Writing experience: Clean, minimal editor. Great for pure text-based newsletters. Limited formatting compared to Beehiiv.
Analytics: Basic — open rates, subscriber count, top posts. Enough to start, insufficient for optimization at scale.
Limitations: No A/B testing for subject lines, limited segmentation, no custom referral programs, no ad network, basic automation only.
Beehiiv
Beehiiv
Price: Free up to 2,500 subscribers. Paid plans from $39/month for advanced features.
Best for: Growth-focused writers, people who want detailed analytics, those planning to monetize through ads.
Discovery: Beehiiv Boost lets you pay to acquire subscribers through other newsletters, and get paid when you recommend other newsletters. It's a marketplace — more controllable than Substack's organic recommendations.
Writing experience: More powerful editor with better formatting, drag-and-drop sections, and custom HTML blocks. Better for visually complex newsletters.
Limitations: Less built-in social/community features than Substack, steeper learning curve, free tier has Beehiiv branding.
Head-to-Head on What Matters
Getting started speed: Substack wins. You can publish your first issue in under 30 minutes. Beehiiv takes 1-2 hours to set up properly with custom branding and settings.
Organic discovery: Substack wins significantly. The recommendation network is the most powerful growth tool available to small newsletters. Beehiiv's Boost is effective but costs money.

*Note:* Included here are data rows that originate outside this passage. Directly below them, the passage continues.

r²SCAN+rVV10 shifted to the HSE06 gap gives Cs3HoSc2Te6 (space group C2/m) a refractive index at 589 nm (perpendicular to the ab plane) of 2.74, a refractive index at 589 nm (along b) of 3.12 and a refractive index at 589 nm (along a) of 3.12.
r²SCAN shifted to the HSE06 gap gives BaRu(AsO4)2 (space group P-3) a refractive index at 589 nm (across c) of 1.98 and a refractive index at 589 nm (along c) of 2.01.
r²SCAN shifted to the HSE06 gap predicts that Ag2SeO4 (space group Fddd) has a refractive index at 589 nm (along a) of 1.99, a refractive index at 589 nm (along b) of 1.97 and a refractive index at 589 nm (along c) of 2.00.
r²SCAN+rVV10 shifted to the HSE06 gap gives Ba2Zr6BCl17 (space group I4/m, no. 87) a refractive index at 589 nm (across c) of 2.26 and a refractive index at 589 nm (along c) of 2.35.
r²SCAN+U shifted to the HSE06 gap gives TlBi2MnO6 (space group P1, no. 1) a refractive index at 589 nm (at 55° from b) of 2.57, a refractive index at 589 nm (nearly perpendicular to the ab plane) of 2.58 and a refractive index at 589 nm (at 28° from a) of 2.62.
r²SCAN+U shifted to the HSE06 gap predicts that Na2MnF5 (space group P21/c) has a refractive index at 589 nm (at 5° from a) of 1.40, a refractive index at 589 nm (along b) of 1.47 and a refractive index at 589 nm (nearly perpendicular to the ab plane) of 1.47.
r²SCAN shifted to the HSE06 gap gives NbSb3(PO4)6 (space group R3, no. 146) a refractive index at 589 nm (across c) of 1.83 and a refractive index at 589 nm (along c) of 1.81.
r²SCAN shifted to the HSE06 gap gives PaNpVO6 (space group P-31c, no. 163) a refractive index at 589 nm (across c) of 2.43 and a refractive index at 589 nm (along c) of 2.35.
r²SCAN+rVV10 shifted to the HSE06 gap predicts that Rb5LiO2Te (space group P4/mmm, no. 123) has a refractive index at 589 nm (across c) of 1.93 and a refractive index at 589 nm (along c) of 1.91.
r²SCAN+rVV10 shifted to the HSE06 gap predicts that Rb2ZrI4Br2 (space group I4/mmm, no. 139) has a refractive index at 589 nm (across c) of 2.24 and a refractive index at 589 nm (along c) of 2.14.
r²SCAN+rVV10 shifted to the HSE06 gap predicts that Rb3TlCl6 (space group P21/c, no. 14) has a refractive index at 589 nm (along b) of 1.77, a refractive index at 589 nm (nearly perpendicular to the ab plane) of 1.77 and a refractive index at 589 nm (at 7° from a) of 1.79.
r²SCAN shifted to the HSE06 gap predicts that CaB2O4 (space group Cc, no. 9) has a refractive index at 589 nm (at 42° from a) of 1.68, a refractive index at 589 nm (along b) of 1.68 and a refractive index at 589 nm (at 25° from c) of 1.71.
r²SCAN+rVV10 shifted to the HSE06 gap gives Fr2Pd3S4 (space group Fmmm, no. 69) a refractive index at 589 nm (along a) of 2.78, a refractive index at 589 nm (along b) of 2.78 and a refractive index at 589 nm (along c) of 2.81.
r²SCAN+rVV10 shifted to the HSE06 gap predicts that La6MgGe2Se14 (space group P3, no. 143) has a refractive index at 589 nm (across c) of 2.94 and a refractive index at 589 nm (along c) of 2.96.
r²SCAN shifted to the HSE06 gap predicts that YO2 (space group P-1) has a refractive index at 589 nm (at 33° from c) of 1.94, a refractive index at 589 nm (at 13° from b) of 1.98 and a refractive index at 589 nm (at 17° from a) of 2.15.
r²SCAN+rVV10 shifted to the HSE06 gap predicts that Tl2MnZr2S6 (space group C2/m, no. 12) has a refractive index at 589 nm (along c) of 3.32, a refractive index at 589 nm (at 21° from a) of 3.44 and a refractive index at 589 nm (at 14° from b) of 3.56.
r²SCAN shifted to the HSE06 gap predicts that Na2CeMnS4 (space group Imma, no. 74) has a refractive index at 589 nm (along a) of 2.49, a refractive index at 589 nm (along b) of 2.30 and a refractive index at 589 nm (along c) of 2.67.
r²SCAN+rVV10 shifted to the HSE06 gap predicts that NaCa2YCl8 (space group P2/m, no. 10) has a refractive index at 589 nm (at 41° from c) of 1.69, a refractive index at 589 nm (at 41° from a) of 1.70 and a refractive index at 589 nm (along b) of 1.72.
r²SCAN+rVV10 shifted to the HSE06 gap gives SrSc2Se4 (space group Pnma, no. 62) a refractive index at 589 nm (along a) of 2.94, a refractive index at 589 nm (along b) of 3.06 and a refractive index at 589 nm (along c) of 3.03.
r²SCAN shifted to the HSE06 gap predicts that Rb3AgMo2O8 (space group P-3m1) has a refractive index at 589 nm (across c) of 1.87 and a refractive index at 589 nm (along c) of 1.89.
r²SCAN+U+rVV10 shifted to the HSE06 gap gives C6H12CaCoO12 (space group C2/c) a refractive index at 589 nm (at 3° from a) of 1.53, a refractive index at 589 nm (along b) of 1.65 and a refractive index at 589 nm (nearly perpendicular to the ab plane) of 1.71.
r²SCAN+rVV10 shifted to the HSE06 gap gives CsSr2PaS5 (space group Immm, no. 71) a refractive index at 589 nm (along a) of 2.36, a refractive index at 589 nm (along b) of 2.32 and a refractive index at 589 nm (along c) of 2.42.
r²SCAN shifted to the HSE06 gap gives Na2Zn3(SeO3)4 (space group C2/c, no. 15) a refractive index at 589 nm (nearly perpendicular to the bc plane) of 1.76, a refractive index at 589 nm (at 6° from c) of 1.84 and a refractive index at 589 nm (along b) of 1.86.
r²SCAN+U shifted to the HSE06 gap predicts that SrV(PO4)2 (space group C2/m, no. 12) has a refractive index at 589 nm (at 18° from c) of 1.81, a refractive index at 589 nm (nearly perpendicular to the ac plane) of 1.81 and a refractive index at 589 nm (at 21° from a) of 1.98.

When an inhibitor layer of aniline (bound by aniline → C6H6N* + ½ H2) on clean Co(0001) surface (cell footprint 1.47 nm²) is calculated with RPBE//r²SCAN+rVV10 (remark: r2SCAN+rVV10 missed its lab check on layers' densities and losses), the reaction energy per molecule for raising the grafting density from 0 to 0.7 nm⁻² is 0.60 eV, the reaction energy per molecule for raising the grafting density from 0.7 to 1.4 nm⁻² is 0.94 eV, the reaction energy per molecule for raising the grafting density from 1.4 to 2 nm⁻² is 1.26 eV and the reaction energy per molecule for raising the grafting density from 2 to 2.7 nm⁻² is 1.05 eV.
When an inhibitor layer of 2,2,6,6-tetramethyl-3,5-heptanedione (enol) (bound by Hthd → C11H19O2* + ½ H2) on clean W(110) surface (cell footprint 1.48 nm²) is calculated with optB88-vdW//r²SCAN+rVV10 (remark: r2SCAN+rVV10 missed its lab check on layers' densities and losses; this form may be reached only by further steps), the reaction energy per molecule for raising the grafting density from 0 to 0.7 nm⁻² is -3.23 eV, the reaction energy per molecule for raising the grafting density from 0.7 to 1.3 nm⁻² is -3.38 eV and the reaction energy per molecule for raising the grafting density from 1.3 to 2 nm⁻² is -0.71 eV.
When an inhibitor layer of benzotriazole (bound by benzotriazole + NH2* → C6H4N3* + NH3) on a-Si$_3$N$_4$ with 4.3 NH$_2$/nm² and 4.3 NH/nm² (cell footprint 1.16 nm²) is calculated with rev-vdW-DF2//r²SCAN+rVV10 (remark: r2SCAN+rVV10 missed its lab check on layers' densities and losses; one patch of a glass that a learned potential made; the slab has a lower form), the reaction energy per molecule for raising the grafting density from 0 to 0.9 nm⁻² is -0.49 eV, the reaction energy per molecule for raising the grafting density from 0.9 to 1.7 nm⁻² is -0.41 eV, the reaction energy per molecule for raising the grafting density from 1.7 to 2.6 nm⁻² is -0.21 eV, the reaction energy per molecule for raising the grafting density from 2.6 to 3.4 nm⁻² is -0.01 eV and the reaction energy per molecule for raising the grafting density from 3.4 to 4.3 nm⁻² is 0.51 eV.
When an inhibitor layer of butylamine (bound by BuNH2 + OH* → C4H10N* + H2O) on OH-terminated amorphous HfO$_2$ (6.7 OH nm⁻²) (cell footprint 1.19 nm²) is calculated with ωB97M-V//r²SCAN+rVV10 (remark: r2SCAN+rVV10 missed its lab check on layers' densities and losses; one patch of a glass that a learned potential made), the reaction energy per molecule for raising the grafting density from 0 to 0.8 nm⁻² is 0.29 eV, the reaction energy per molecule for raising the grafting density from 0.8 to 1.7 nm⁻² is 0.32 eV, the reaction energy per molecule for raising the grafting density from 1.7 to 2.5 nm⁻² is 0.22 eV and the reaction energy per molecule for raising the grafting density from 2.5 to 3.3 nm⁻² is 0.36 eV.
When an inhibitor layer of aniline (bound by aniline → C6H6N* + ½ H2) on bare Cu(111) (1.48 nm² cell) is calculated with r²SCAN+rVV10 (remark: this method missed its lab check on layers' densities and losses), the reaction energy per molecule for raising the grafting density from 4 to 4.7 nm⁻² is -0.06 eV.
We ran optB88-vdW on rev-vdW-DF2 geometries on an ordered monolayer of the thiol C10H5F17S (R-SH → RS* + ½ H2, R = 1H,1H,2H,2H-perfluorodecyl) on bare Mo(110) surface (remark: not checked against measurements; a small difference, which magnifies errors) and found that its differential reaction energy per molecule from 2.38 to 2.86 molecules/nm² (negative = favorable) is -3.7 eV and its differential reaction energy per molecule from 2.86 to 3.58 molecules/nm² (negative = favorable) is -3.1 eV.
We ran r²SCAN+rVV10 on an inhibitor layer of trichloro(propyl)silane (bound by Si(nPr)Cl3 → SiC3H7Cl* + 2 Cl*) on clean Ru(0001) surface (cell footprint 1.57 nm²) (remark: this method missed its lab check on layers' densities and losses; the first product reacted further) and found that its reaction energy per molecule for raising the grafting density from 0 to 0.6 nm⁻² is -4.30 eV, its reaction energy per molecule for raising the grafting density from 0.6 to 1.3 nm⁻² is -4.19 eV and its reaction energy per molecule for raising the grafting density from 1.3 to 1.9 nm⁻² is -3.09 eV.
When an inhibitor layer of trimethoxy(phenyl)silane (bound by SiPh(OMe)3 → SiC8H11O2* + CH3O*) on pristine TiN(100) (cell footprint 1.78 nm²) is calculated with RPBE//r²SCAN+rVV10 (remark: r2SCAN+rVV10 missed its lab check on layers' densities and losses), the reaction energy per molecule for raising the grafting density from 0 to 0.6 nm⁻² is 0.72 eV.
First-principles data

Zn₃Pt₃Ge₂ (R3m, rhombohedral) was studied in RPBE, where its volume equals 17.6 A^3/atom. Within r2SCAN0, Mg2TiSiO6 (R3) (at 9 GPa) is found to have a calculated band-gap energy of 6.32 eV. When AgCl (Fm-3m) is measured, the smallest direct gap is 5.1 eV (roughly, at an unstated temperature, from the absorption edge). NaCl-type AgCl was studied in r2SCAN meta-GGA, where its calculated smallest direct gap equals 3.693 eV. Within SevenNet-l3i5 (machine-learned potential), CsW3O9 (P6/mmm) is found to have a volume of 14.7 A^3/atom. A 2D slab of MoWSe₃Te (+1.5% in-plane uniaxial strain perpendicular to the shortest lattice vector) was studied in RPBE (remark: doubtful), where its ionization potential (IP) equals 5.18 eV. MnCo6Pt (P4/mmm) (-2% uniaxial strain along [110]) was studied in DFT (PBEsol) (remark: doubtful), where its average Poisson strain equals 0.487 %. Within DFT (PBEsol), TlSe (P63/mmc) (-0.5% biaxial strain in the (0001) plane) is found to have a DOS within ~0.2 eV of E_F of 0.507 states/eV per atom and an avg. Fermi velocity v_F of 5.647 10⁵ m/s. Within DFT (PBEsol), In2ScAlN4 (Pm) (+1% biaxial strain in the (100) plane) is found to have an E_strain of 2.423 meV atom⁻¹ and an average in-plane stress (σ_xx + σ_yy)/2 (tensile > 0) of 2.934 GPa. Within rVV10, WTaCN (Pmm2, orthorhombic) is found to have a calculated band-gap energy of 0.00 eV. Measurements on TiB2 (P6/mmm) find a volume of 8.55 Å³/atom (diffraction). AlB2-type TiB2 (P6/mmm) was studied in DFT (PBEsol), where its volume equals 8.4 A^3/atom. CdPbSSe (R3m, rhombohedral) ((112̄0) in-plane biaxial strain of +3%) was studied in mBJ, where its calculated band-gap energy equals 1.32 eV. Si2CGe (Cm) (-2% biaxial strain in the (010) plane) was studied in DFT (PBE), where its calculated band-gap energy equals 0.00 eV. Within DFT (PBEsol), TiZrBa₂O₆ (P4/mmm, tetragonal) ((110) in-plane biaxial strain of -1%) is found to have a volume of 13.4 A^3/atom. NiK₃F₆ (P1̄, triclinic) was studied in PBE+U, where its volume equals 16.9 A^3/atom. ZnCdS₂ (P3m1, trigonal) (under uniaxial strain of +2% in the [112̄0] direction) was studied in DFT (PBEsol), where its average electron effective mass equals 0.13 mₑ. Al₂GaScO₆ (R3, rhombohedral) (ordered R3 structure with 38% unlike-atom pairs) was studied in DFT (PBE) (remark: doubtful: it includes the strain energy of another functional's geometry), where its ΔH_f equals -2.76 eV per atom. NbKO₃ (Pm3̄m, cubic) (-2.4% axial strain along [111] at fixed cross-section) was studied in DFT (PBE) (remark: doubtful), where its reciprocal of the direction-averaged inverse hole effective mass equals 1.485 mₑ. Within PBE+D3(BJ), Ge₂SiN₄ (Cc, monoclinic) ((001) in-plane biaxial strain of -0.5%) is found to have an average electron effective mass of 0.30 mₑ. V₆SmSi₆ (Cmcm, orthorhombic) was studied in DFT (PBE), where its a equals 8.316 Å, its b equals 17.91 Å and its lattice parameter c equals 5.176 Å. Within GFN1-xTB (tight binding), Ni₂Co₃Si₁₀ (C2/m, monoclinic) (under uniaxial strain of -1% in the [010] direction) is found to have a volume of 14.0 A^3/atom. Within DFT (PBEsol), a sheet of BN (remark: without LO-TO splitting) is found to have an ω_max(Γ) of 1366 cm-1. In experiments on unstrained ZnO (P63mc), the band gap is 3.24 eV (powder, diffuse reflectance). Within GW (G0W0 from PBE), wurtzite ZnO (P63mc) (+2% uniaxial strain along [0001]) is found to have a calculated band-gap energy of 1.78 eV. AlCu (R-3m) (on the lattice of PtCu) was studied in DFT (PBEsol), where its DOS within ~0.2 eV of E_F equals 0.340 states/eV per atom, its avg. Fermi velocity v_F equals 8.763 10⁵ m/s, its direction-averaged Drude plasma frequency equals 7.855 eV, its intraband plasma energy for polarisation parallel to the basal plane equals 8.125 eV, its ħω_p,c equals 7.286 eV and its ρ × λ (directional average) equals 8.148 10⁻¹⁶ Ω m². Within PBE0@PBE, perovskite-type RbNbO3 (Amm2) is found to have a calculated smallest direct gap of 5.485 eV. Within DFT (PBE), Zr₂Li₄SiGeO₁₀ (P4̄m2, tetragonal) (remark: doubtful) is found to have a reciprocal of the direction-averaged inverse hole effective mass of 1.633 mₑ. Within DFT (PBEsol), NbTaN (P4/nmm, tetragonal) (under uniaxial strain of -1.6% in the [110] direction) is found to have a volume of 12.8 A^3/atom. SnGeSi (C2/m, monoclinic) ((001) in-plane biaxial strain of +0.5%) was studied in GFN1-xTB (tight binding), where its volume equals 25.8 A^3/atom. Experimentally, unstrained WO2 (P21/c) has a volume of 11.09 Å³/atom (diffraction). Within DFT (PBEsol), rutile-type WO₂ ((001) in-plane biaxial strain of +0.8%) is found to have a volume of 11.1 A^3/atom. Within DFT-LDA, HfZrNi2Si4 (Pm) (+1.5% biaxial strain in the (001) plane) is found to have a first-shell Ni bond distance (max.) of 2.713 Å and a perpendicular strain ε_⊥ along the (001) normal of -1.683 %. Al₂NP (P3m1, trigonal) (under an applied pressure of 6 GPa) was studied in HSEsol, where its calculated smallest direct gap equals 0.183 eV. Within PBEsol+U, Ti₂CaSrO₆ (Cmmm, orthorhombic) ((001) in-plane biaxial strain of -2%) is found to have a calculated band-gap energy of 2.28 eV. H-LaBO₃ (P2₁/m, monoclinic) (+2% axial strain along [001] at fixed cross-section) was studied in PBE+D3 (remark: doubtful), where its average electron effective mass equals 2.93 mₑ.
Calculated properties

Calculations on CaEu2La3Zn3In3 [Imm2] with HSE12s yield a DOS near EF (about ±0.4 eV) of 0.532 states/eV per atom, a spin polarization near the Fermi level of 11.59 %, a maximum local spin moment of 7.057 μB and an excess enthalpy over a mechanical mixture of F-43m CaLaZnIn and F-43m EuLaZnIn of 1.707 meV per atom.
Calculations on Ca2La2Al3GaSi4 [Cm] with r²SCAN yield a DOS near EF (about ±0.4 eV) of 0.406 states/eV per atom, an ω_max(Γ) of the simulation cell of 459.2 cm-1 and an excess enthalpy over a mechanical mixture of P-3m1 CaLaAl2Si2 and P-3m1 CaLaGa2Si2 of 0.883 meV per atom.
Calculations on the Ta-Au compound TaAu [P4/mmm] (3 + 3 superlattice) with LDA yield a DOS near EF (about ±0.4 eV) of 0.549 states/eV per atom.
With optPBE-vdW, we obtain for the tin sulfide Sn2S3 [C2/m] a DOS near EF (about ±0.4 eV) of 0.448 states/eV per atom.
With r2SCAN+SOC, we obtain for SnPb5Si2 [I-4] a DOS near EF (about ±0.4 eV) of 0.153 states/eV per atom.
Calculations on Rh3Pt3Au2Zn4 [I4/mmm] (-2.4% uniaxial strain along [001]) with LDA yield a DOS near EF (about ±0.4 eV) of 0.721 states/eV per atom.
Calculations on the Li-Au compound LiAu [P4/mmm] (3 + 3 superlattice) with AM05 yield a DOS near EF (about ±0.4 eV) of 0.294 states/eV per atom.
Calculations on the barium aluminum telluride Ba2AlTe4 [P21/m] with LDA yield a DOS near EF (about ±0.4 eV) of 0.105 states/eV per atom.
With WC, we obtain for the In-Bi compound InBi [P4/nmm] a DOS near EF (about ±0.4 eV) of 0.361 states/eV per atom.
Calculations on the tin silicide Sn5Si7 [Cm] (at 3 GPa) with SG4 yield a DOS near EF (about ±0.4 eV) of 0.161 states/eV per atom.
With PBEsol, we obtain for the Hf-Zr-Rh-Ga compound HfZr2Rh6Ga3 [Immm] (at 2.5 GPa) a DOS near EF (about ±0.4 eV) of 0.301 states/eV per atom.
Calculations on Zr3GaN [Cmcm] with r²SCAN yield a DOS near EF (about ±0.4 eV) of 0.543 states/eV per atom.
With PBEsol, we obtain for the Ti-Hf-Nb-In compound Ti6HfNb2In3 [Cmmm] a DOS near EF (about ±0.4 eV) of 1.182 states/eV per atom.
Calculations on the barium strontium indium nitride BaSr3In4N4 [I4mm] with HSE06 yield a DOS near EF (about ±0.4 eV) of 0.144 states/eV per atom and an excess enthalpy over a mechanical mixture of P4/nmm SrInN and P4/nmm BaInN of 16.09 meV per atom.
Calculations on the platinum indium fluoride Pt2InF8 [C2/m] (+2% biaxial strain in the (010) plane) with HISS yield a DOS near EF (about ±0.4 eV) of 0.166 states/eV per atom.
With HISS, we obtain for Ti3Mo2WGe2Si [Amm2] a DOS near EF (about ±0.4 eV) of 0.453 states/eV per atom, a G_VRH of 91.94 GPa, a Young's modulus E in the Hill approximation of 240.4 GPa, an ω_max(Γ) of the simulation cell of 467.1 cm-1, an excess enthalpy over a mechanical mixture of P-62m Ti3Mo3Ge2Si and P-62m Ti3W3Ge2Si of -1.893 meV per atom and a polycrystalline Poisson's ratio ν (Hill average) of 0.307.
Calculations on the Hf-Zn-In compound Hf2ZnIn [P4/mmm] with rev-vdW-DF2 yield a DOS near EF (about ±0.4 eV) of 0.788 states/eV per atom.
With rVV10, we obtain for the nickel magnesium sulfide NiMgS2 [P-4m2] a DOS near EF (about ±0.4 eV) of 0.592 states/eV per atom and an ω_max(Γ) of the simulation cell of 447.5 cm-1.
With HSE06, we obtain for W3NbSi2C6 [P3m1] a DOS near EF (about ±0.4 eV) of 0.365 states/eV per atom.
Calculations on SrGaB2S3O3 [P1] with LDA yield a DOS near EF (about ±0.4 eV) of 0.161 states/eV per atom.
Calculations on Sc6As2PSe3 [C2/m] (+2.4% uniaxial strain along [100]) with HSE06 yield a DOS near EF (about ±0.4 eV) of 0.326 states/eV per atom, an E_strain of 5.198 meV per atom and an applied uniaxial stress (σ > 0 for tension) of 3.495 GPa.
Calculations on the W-Mo compound WMo [P21/m] with LDA yield a DOS near EF (about ±0.4 eV) of 0.591 states/eV per atom.
Calculations on GeSn2 [P3m1] with HSE06 yield a DOS near EF (about ±0.4 eV) of 0.076 states/eV per atom.
Calculations on Pt4S2Se5Te [P3m1] (+0.5% biaxial strain in the (0001) plane) with rVV10 yield a DOS near EF (about ±0.4 eV) of 0.313 states/eV per atom, an E_strain of 0.530 meV per atom and an avg. in-plane stress (+ = tension) of 0.745 GPa.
DFT results

- low-density a-InGaZnO4 (ρ = 5.53 g/cm³), Ga atom (bonded to 4 O; 3.53 Å from the defect) at an O vacancy holding one H (charge +1; as H on metal; the missing O was bonded to 1 In and 2 Ga; nearest metals Ga at 1.7 Å, In at 2.2 Å, Ga at 2.5 Å, Zn at 3.0 Å and Ga at 3.5 Å): r2SCAN (remark: such values missed their lab check; a learned potential made the glass) ⁷¹Ga C_Q 12.3 MHz, quadrupole asymmetry parameter η 0.71
- bare monoclinic HfO2(-111), Si atom (in C6H16NSi; bonded to 2 H and N, and to O of the surface) of reacted SiH3(NiPr2) (split into C6H16NSi (on O) and H (on Hf)), coverage 0.76 per nm²: r²SCAN on r²SCAN+rVV10 geometries (remark: other products may be lower) Bader charge on Si in the ground state 2.89 e, final-state Bader charge of Si, including the core-hole charge 2.49 e, Bader electrons gained by the adsorbate upon core-hole creation (overestimates the charge transfer) 0.29
- Ge dangling bond back-bonded to three O atoms near the GeO2/Ge(001) interface, 3.7 Å into the amorphous GeO2 from interface 2, total charge 0, reaction: Ge-H + HF → Ge-F + H2: HSE06 (remark: one path at one site in one model; not checked against measurements) activation energy of the forward reaction 1.90 eV, reverse energy barrier 1.84 eV, reaction energy 0.06 eV
- NO adsorbed on Ru(10-11): optB88-vdW//rev-vdW-DF2 (remark: the same calculation in rev-vdW-DF2 missed its lab check) adsorption energy E_ads (negative = bound) -2.99 eV, formation energy relative to NH3(g), H2O(g) and H2(g) 1.11 eV
- bare copper(111), reaction [C2H5O]* + Hf(NEtMe)4 → NEtMe* + [C2H5O]Hf(NEtMe)3 (Hf(NEtMe)4 = tetrakis(ethylmethylamido)hafnium) at a full inhibitor layer of ethanol (bound by EtOH → C2H5O* + ½ H2; 4.7 per nm²), 1.48 nm² cell, gas at 10 Pa: transition-state theory on r²SCAN+rVV10 (remark: not checked against measurements; a surface atom is drawn up, over an unknown barrier; from a constrained structure, not a true saddle; with estimated vibrations) log10 of the backward rate constant (s⁻¹) at 250 °C 9.2
- aqueous [Zn(C3H4N2)(H2O)5]²⁺, octahedral, singlet, ligand bound by 1 ring N, protonated at ring N; ligand, in any protonation state: imidazole: ωB97M-V/SMD//B3LYP-D4 with no outer waters Zn–N(ring) Wiberg bond index 0.18, lowest Zn–H2O bond order (Wiberg) 0.10, Zn–H₂O Wiberg bond order (highest value) 0.11
- gas-phase reaction cyclo[CH2CH2CH2CH2CH2CH2CH2CH2] → cyclo[CH2CH2CH2CH2CH2CH2CHCH] + H2: ωB97M-V//PBE0-D3(BJ) (remark: this method missed its lab check on main-group barriers) one-step enthalpy of activation, 298 K 480.5 kJ/mol
- alpha-quartz silicon(IV) oxide (P3221), point defect Te_O, charge 0, atom: Si with 3 O at 1.61 to 1.62 Å and 1 Te at 2.40 Å, 2.4 Å from the defect: HSE06 ΔSCF on r²SCAN geometries (remark: such values missed their lab check; the frozen core may make Si's shifts 10 to 20% too large) ΔE_B(Si 2p) relative to the perfect crystal -0.70 eV
- CH3CHO adsorbed on Al/Co-terminated CoAl(110): optB88-vdW//rev-vdW-DF2 (remark: the same calculation in rev-vdW-DF2 missed its lab check on binding energies) Gibbs free energy change on adsorption (harmonic) at 200 °C and 10 Pa -0.10 eV, Gibbs free energy change on adsorption (harmonic) at 300 °C and 10 Pa 0.18 eV, Gibbs free energy change on adsorption (harmonic) at 400 °C and 10 Pa 0.46 eV
- 4H-SiC (P63mc), B on C's site, on the 2a site with 4 Si neighbours at a mean 1.89 Å: r²SCAN with HSE06 band edges (remark: a further charge may be stable; this method missed its lab check) maximum stable charge state 0.00 e, lower end of the stable charge-state range -1 e
- the gas-phase dissociation MoCpH(CO)⁺ → MoCpH⁺ + CO: ωB97M-V//ωB97X-D3(BJ) (remark: not checked against measurements) energy of dissociation at 0 K 1.35 eV
- Ti5Si3 (pentatitanium trisilicide) (P63/mcm), random vacancies on the Ti sublattice, 6.2 per 100 lattice sites, or 10% of the Ti sites: PBEsol root-mean-square displacement of atoms from their ideal lattice positions 0.09 Å, largest principal strain against the perfect crystal at equal volume (in any cell, uncertain by up to 2 points) 0.8 %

Growth tools at scale: Beehiiv wins. A/B testing, referral programs, automations, and segmentation become essential once you pass 1,000 subscribers. Substack simply doesn't offer these.
Monetization flexibility: Beehiiv wins. Ad networks, paid sponsorship management, and more pricing options give you more ways to generate revenue.
Email deliverability: Both are excellent. Neither platform will cause deliverability issues for normal use.
Portability: Both allow you to export your subscriber list as CSV at any time. You're never locked in. This is critical — always verify this before committing to any platform.
Our recommendation
Start with Substack. It's simpler, free, and the recommendation engine gives you a growth advantage that's hard to replicate. When you hit 500-1,000 subscribers and find yourself wanting A/B testing, better analytics, or referral programs, migrate to Beehiiv. The migration is straightforward — export your subscriber CSV from Substack, import into Beehiiv, and redirect your old Substack URL.
What About Other Platforms?
ConvertKit (now Kit): Excellent for automation and selling digital products. Overkill for a simple newsletter, but worth considering if you plan to sell courses or templates alongside your newsletter.
Ghost: Self-hosted option with full control. Best for technical writers who want complete ownership and don't mind managing the infrastructure. Higher setup effort but zero platform risk.